From our start-up days as Wilson|Rusch in a loft space on 19th St., to a Midtown rooftop party 10 years later, it has certainly been an intensive journey. Looking back over the past decade, I am incredibly proud of the ethic of the people I work with — proactive, responsive, always wanting to do the right thing, and to do it well — which is clearly reflected in the caliber of the clients we’ve had the pleasure to work with and the quality of the work we’ve produced for them.
As I put myself to the task of writing this post, I considered a number of topics related to the agency anniversary but, ultimately, I settled on philosophy.
When we started the agency, the business world had just suffered the effects of the dot-com meltdown and hadn’t yet been confronted with the tragedy of September 11. It was an uncertain time, made far more uncertain by events that were soon to come.
I had spent my career until that point working for others, and I was quite uncertain how I was going to fare untethered from the safety of a regular paycheck. But, I made the leap and soon learned the benefits of calculated risk-taking and the value of being able to say “I don’t know.”

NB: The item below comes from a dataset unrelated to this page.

Simulation summary

Ti (space group P6/mmm), +1% uniaxial strain along [11-20] / WC / density of states N(E) averaged over approximately EF ± 0.2 eV 0.996 states/eV per atom / average vF 2.163 10⁵ m/s
monoclinic CMo₂N₂Ta (space group No. 8), -0.8% biaxial strain in the (100) plane / PBEsol / length of lattice vector a 7.615 Å / b-axis length 2.875 Å / c 5.693 Å / mass density 11.26 g/cm³ / average nearest-neighbor distance 2.156 Å / smallest first-neighbour distance of carbon 2.163 Å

None of us embraces such a phrase with much gusto, for in a culture that places high value on certainty, those with “answers” get our all of our attention and focus. But, as economics writer Tim Harford quite eloquently articulates in the TEDGlobal video below, there is a surprising link among complex systems that are successful: they were built through trial and error.
I won’t go so far as to equate Wilson RMS with Harford’s complex systems, but the lesson remains: openness to new ideas and information along with acknowledgement that answers to problems often aren’t simple and obvious, leaves room for the opportunity to test and fail and learn as a path to achievement.
This is, no coincidence, the very essence of the science of direct marketing. We’ve been applying it propitiously for the past ten years with clients and with our business, learning and growing each step of the way.
What will the next ten years bring? I definitely don’t know. But, whatever it is, we’ll be ready with open minds and a desire for success.